The Story
Why it exists.
The beginning
The panda chose bamboo. It could have been anything, meat, roots, whatever crossed its path. But bamboo, exclusively and obsessively, is what the panda chose. That kind of commitment to one thing, while still being a bear, is the kind of tension Zoologist builds around. Chris Maurice translated that into a fragrance in 2017: sweet and green at the surface, with something warmer and wilder waiting underneath. Not a literal interpretation. A creative one. The kind video game designers and niche perfumery obsessives tend to make when they stop being afraid of a good idea.
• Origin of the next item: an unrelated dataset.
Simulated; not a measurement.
{"material": "amorphous Si₅₄Al₃₁Zr₈Ca₇ oxynitride with 48% N", "family": "silicate glasses and oxynitrides", "design": {"base": "Si", "second": "Al", "second_percent": 31, "third": "Ca", "third_percent": 7, "fourth": "Zr", "fourth_percent": 8, "nitrogen": 48}, "nominal_atomic_percent": {"Al": 12.75, "Ca": 2.88, "N": 28.26, "O": 30.61, "Si": 22.21, "Zr": 3.29}, "method": "One cell of this glass, which learned potentials quenched from the melt and DFT then relaxed. One cell's values scatter about the glass's. Springs kept the hot anions from pairing. So fast a quench leaves more disorder than a real glass has, and the composition may really crystallise or unmix. VASP then calculated the cells in r²SCAN+rVV10 at one k-point, without spin. A cell counts as relaxed if no force is over 0.15 eV/Å. A learned potential proposes how the ions follow a strain or a field, and directions in which it slides are pinned. That can leave one cell's modulus a fifth too high. The moduli are Voigt's averages, an upper bound. Neighbours are counted within 1.32 times the cation's usual distance to its three nearest anions, and their means are over the cations. The mean bond length averages each kind of bond's median. The formation energy is from the elements' crystals and molecules, whose runs had their own cutoff and k-meshes, with no correction. The electrons' responses are plain r²SCAN's. The spectrum is of independent electrons on a finer mesh, with the empty bands raised by HSE06's shift. Tauc's line is fitted where α is 30,000 to 200,000 per cm, and no gap is given where it ends well below the cells' lowest transitions. The index is at 633 nm, from ε∞ in a finite field, with that spectrum's dispersion.", "check_against_measurements": {"summary": "Against measurements on dense films and bulk glasses of oxides and oxynitrides, this method's mean error, and its root-mean-square error in a change, were: density 1% low and 5% (45 cases); Young's modulus 18% low and 21% (29 cases); index 1% high and 3% (34 cases); dielectric constant κ 3% low and 37% (76 cases); Tauc gap 13% low and 23% (31 cases, and 1 with no value). Over amorphous materials of all sorts, they were 1% high and 2% for 50 bond lengths, and 1% high and 13% for 53 coordination numbers. No formation energy or thermal conductivity was compared.", "properties": {"density": {"bar": "met", "least_change_taken_as_resolved": "12%"}, "Young's modulus": {"bar": "missed, with an error in a change of 21% (23% among films), against a bar of 11% and 64% for predicting no change", "least_change_taken_as_resolved": "26%"}, "refractive index": {"bar": "missed, with an error in a change of 4.1% among films, against a bar of 3.5% and 19% for predicting no change", "least_change_taken_as_resolved": "7%"}, "dielectric constant κ": {"bar": "missed, with an error in a change of 37% (45% among films), against a bar of 15% and 90% for predicting no change", "least_change_taken_as_resolved": "45%"}, "Tauc gap": {"bar": "missed, with an error in a change of 23%, against a bar of 9% and 39% for predicting no change", "least_change_taken_as_resolved": "26%"}, "mean bond length": {"bar": "missed, with an error in a change of 2.7% among films, against a bar of 2% and 22% for predicting no change", "least_change_taken_as_resolved": "4%"}, "mean coordination number": {"bar": "missed, with an error in a change of 13% (15% among films), against a bar of 10% and 69% for predicting no change", "least_change_taken_as_resolved": "17%"}}}, "atoms_in_the_cell": {"Al": 13, "Ca": 3, "N": 27, "O": 30, "Si": 21, "Zr": 3}, "density_g_per_cm3": 3.16, "youngs_modulus_gpa": 156.512, "mean_coordination": 4.475, "mean_bond_length_angstrom": 1.879, "formation_energy_ev_per_atom": -2.202, "static_dielectric_constant": 9.436, "refractive_index": 1.865, "tauc_gap_ev": 4.384, "bulk_modulus_gpa": 116.096, "shear_modulus_gpa": 61.362, "electronic_dielectric_constant": 3.391, "hse06_gap_between_levels_at_gamma_ev": 4.177, "failures": [], "structure_from_the_learned_potential": {"cubic_cell_side_angstrom": 10.488, "positions_angstrom": {"Al": [[1.552, 0.103, 7.706], [4.801, 4.106, 5.928], [7.821, 10.343, 2.047], [7.068, 6.362, 5.113], [1.957, 3.609, 4.369], [9.247, 2.6, 2.916], [6.117, 1.629, 9.996], [4.91, 4.722, 3.389], [0.057, 5.191, 1.812], [7.886, 3.48, 5.842], [4.733, 10.453, 2.481], [2.586, 4.732, 0.788], [1.018, 8.255, 1.752]], "Ca": [[7.714, 6.582, 8.084], [9.321, 2.114, 9.013], [4.032, 9.256, 9.416]], "N": [[1.486, 5.06, 5.349], [1.649, 6.907, 6.963], [9.104, 4.227, 2.177], [5.197, 5.876, 4.91], [6.89, 5.607, 1.076], [6.179, 2.84, 6.224], [6.999, 1.163, 8.453], [3.886, 3.518, 4.401], [8.61, 8.985, 3.048], [2.348, 1.928, 3.139], [8.829, 4.682, 9.477], [6.308, 8.922, 8.363], [10.193, 7.137, 9.033], [2.465, 2.838, 0.442], [6.574, 3.934, 3.187], [7.845, 6.485, 3.415], [4.782, 8.641, 5.834], [5.057, 7.482, 0.564], [4.056, 0.363, 4.222], [5.084, 1.792, 2.345], [5.939, 5.147, 9.328], [3.61, 4.662, 7.28], [2.312, 10.171, 6.11], [10.269, 7.496, 4.78], [7.47, 7.878, 6.048], [10.337, 6.901, 2.088], [6.889, 2.971, 0.452]], "O": [[2.493, 1.016, 8.865], [0.198, 1.176, 7.453], [4.48, 2.918, 9.148], [0.179, 9.115, 0.471], [1.073, 2.392, 5.33], [1.284, 9.41, 3.027], [4.734, 0.597, 6.941], [2.67, 7.343, 4.54], [7.016, 10.45, 6.094], [0.859, 4.686, 8.186], [0.059, 1.935, 1.906], [3.62, 9.504, 1.512], [8.163, 7.947, 0.252], [10.31, 8.92, 7.02], [9.092, 2.781, 4.648], [6.235, 9.623, 2.316], [7.242, 0.127, 0.216], [0.836, 5.126, 0.194], [7.764, 5.178, 6.149], [2.457, 7.193, 1.442], [8.95, 9.66, 9.072], [4.696, 7.674, 3.132], [1.766, 9.037, 8.654], [3.597, 5.373, 9.933], [4.566, 0.843, 10.318], [9.992, 0.479, 5.087], [4.274, 5.039, 1.704], [7.829, 1.556, 2.524], [9.042, 2.766, 6.956], [1.518, 4.219, 2.418]], "Si": [[10.129, 1.921, 6.018], [6.526, 2.601, 2.111], [0.79, 7.967, 7.913], [1.942, 5.202, 7.023], [7.346, 4.495, 10.259], [3.985, 1.986, 3.624], [5.202, 5.804, 0.378], [3.364, 1.884, 9.851], [10.368, 5.394, 9.33], [4.287, 7.37, 4.743], [3.872, 7.916, 1.695], [1.284, 6.776, 5.262], [6.248, 1.284, 6.893], [1.562, 2.52, 1.814], [4.411, 4.51, 8.76], [9.382, 7.453, 3.305], [7.35, 10.054, 9.095], [3.941, 10.185, 5.795], [9.554, 8.446, 10.052], [7.696, 5.023, 2.521], [6.32, 8.953, 6.638]], "Zr": [[1.538, 0.308, 4.31], [6.938, 7.725, 1.807], [9.108, 9.115, 5.459]]}}, "structure_relaxed_by_dft": {"cubic_cell_side_angstrom": 10.484, "positions_angstrom": {"Al": [[1.548, 0.103, 7.704], [4.805, 4.108, 5.923], [7.81, 10.343, 2.037], [7.071, 6.364, 5.116], [1.96, 3.603, 4.357], [9.243, 2.597, 2.932], [6.107, 1.642, 9.982], [4.91, 4.724, 3.383], [0.058, 5.191, 1.816], [7.877, 3.486, 5.858], [4.72, 10.454, 2.451], [2.582, 4.756, 0.798], [1.031, 8.251, 1.75]], "Ca": [[7.715, 6.592, 8.097], [9.313, 2.106, 9.016], [4.036, 9.264, 9.409]], "N": [[1.487, 5.051, 5.341], [1.649, 6.898, 6.952], [9.104, 4.224, 2.18], [5.2, 5.87, 4.917], [6.891, 5.611, 1.075], [6.172, 2.843, 6.232], [6.989, 1.156, 8.446], [3.891, 3.518, 4.399], [8.592, 8.975, 3.028], [2.355, 1.93, 3.139], [8.83, 4.684, 9.469], [6.313, 8.916, 8.363], [10.197, 7.135, 9.027], [2.463, 2.844, 0.443], [6.57, 3.936, 3.186], [7.841, 6.485, 3.414], [4.773, 8.638, 5.825], [5.057, 7.481, 0.55], [4.061, 0.356, 4.206], [5.085, 1.795, 2.342], [5.936, 5.141, 9.318], [3.609, 4.648, 7.277], [2.3, 10.182, 6.099], [10.256, 7.487, 4.781], [7.462, 7.88, 6.048], [10.34, 6.903, 2.093], [6.884, 2.975, 0.447]], "O": [[2.505, 1.005, 8.864], [0.204, 1.192, 7.458], [4.493, 2.906, 9.159], [0.195, 9.11, 0.468], [1.059, 2.392, 5.312], [1.278, 9.395, 3.038], [4.722, 0.59, 6.933], [2.672, 7.325, 4.529], [7.005, 10.447, 6.093], [0.866, 4.687, 8.183], [0.061, 1.922, 1.93], [3.595, 9.49, 1.504], [8.162, 7.933, 0.243], [10.324, 8.925, 7.015], [9.075, 2.777, 4.665], [6.217, 9.624, 2.286], [7.264, 0.144, 0.218], [0.836, 5.131, 0.197], [7.76, 5.184, 6.164], [2.461, 7.158, 1.444], [8.953, 9.656, 9.068], [4.703, 7.659, 3.123], [1.785, 9.031, 8.644], [3.593, 5.367, 9.927], [4.569, 0.832, 10.331], [9.965, 0.48, 5.097], [4.277, 5.038, 1.702], [7.827, 1.559, 2.523], [9.024, 2.76, 6.973], [1.521, 4.219, 2.42]], "Si": [[10.112, 1.929, 6.021], [6.524, 2.605, 2.107], [0.804, 7.959, 7.909], [1.944, 5.195, 7.011], [7.345, 4.497, 10.259], [3.992, 1.986, 3.623], [5.201, 5.801, 0.368], [3.365, 1.877, 9.859], [10.369, 5.393, 9.325], [4.29, 7.359, 4.741], [3.874, 7.903, 1.686], [1.277, 6.768, 5.251], [6.235, 1.286, 6.89], [1.563, 2.517, 1.817], [4.411, 4.501, 8.754], [9.376, 7.455, 3.303], [7.35, 10.05, 9.097], [3.928, 10.179, 5.777], [9.557, 8.44, 10.046], [7.697, 5.022, 2.524], [6.307, 8.95, 6.639]], "Zr": [[1.518, 0.323, 4.303], [6.939, 7.728, 1.806], [9.102, 9.111, 5.477]]}}, "run_times": ["melt and quench on the learned potential PET-MAD-S 1.6 (with VASP's single points, to correct its pressure), 6 runs (97 to 102 atoms): 3,071 to 6,749 s each on 4 vCPUs (AMD EPYC, Intel Xeon).", "r²SCAN+rVV10 relaxation in VASP, 6 runs (97 to 102 atoms): 285 to 573 s each on 16 vCPUs (AMD EPYC).", "r²SCAN response to a field in VASP, 4 runs (97 to 102 atoms): 928 to 1,617 s each on 16 vCPUs (AMD EPYC).", "r²SCAN+rVV10 force constants in VASP, 4 runs (97 to 102 atoms): 465 to 506 s each on 16 vCPUs (AMD EPYC).", "r²SCAN+rVV10 elastic constants in VASP, 6 runs (97 to 102 atoms): 695 to 1,427 s each on 16 vCPUs (AMD EPYC).", "HSE06 levels in VASP, 4 runs (97 to 102 atoms): 126 to 212 s each on 16 vCPUs (AMD EPYC, Intel Xeon).", "r²SCAN optical spectrum in VASP, 4 runs (97 to 102 atoms): 449 to 605 s each on 16 vCPUs (AMD EPYC)."]}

Most Zoologist fragrances are vegan. Panda is not. The civet in the base exists because an animalic note, handled right, does something no synthetic can replicate, that natural, living warmth that shifts on every body. Combined with musk and sandalwood, the civet doesn't shout. It breathes. The osmanthus-tea pairing is the real stunt here: florals usually play sweet, but osmanthus carries a dark, almost fermented quality that tea amplifies rather than softens. It's why the fragrance feels contemplative rather than cheerful, even when the apple and mandarin are at their brightest.
The evolution
The top notes arrive quickly: apple and mandarin tumbling over osmanthus and magnolia like fruit on a market table. The tea keeps them grounded, green, slightly astringent, a quiet counterweight to the sweetness. Within twenty minutes, the bamboo moves in, and the fragrance gets taller. Less fruit, more air. The green notes take over like mist through a forest canopy. Then the civet surfaces, soft, animalic, almost shy at first. It doesn't compete with the florals. It inhabits them. The drydown is where it all clicks: sandalwood, vanilla, and that civet musk layering into something warm and close, the kind of skin-scent you find hours later on your wrist and think about all day.
Cultural impact
Panda occupies an interesting space in the Zoologist line: it's one of the most approachable entries, yet it contains one of the line's most divisive base notes. The civet creates a natural split. Wearers either find it the fragrance's defining quality, the thing that separates it from a standard fruity-floral, or they wish it weren't there. That tension is where Panda earns its reputation. It's a fragrance that invites conversation: the animal name gives people something to talk about, and the scent gives them something to remember.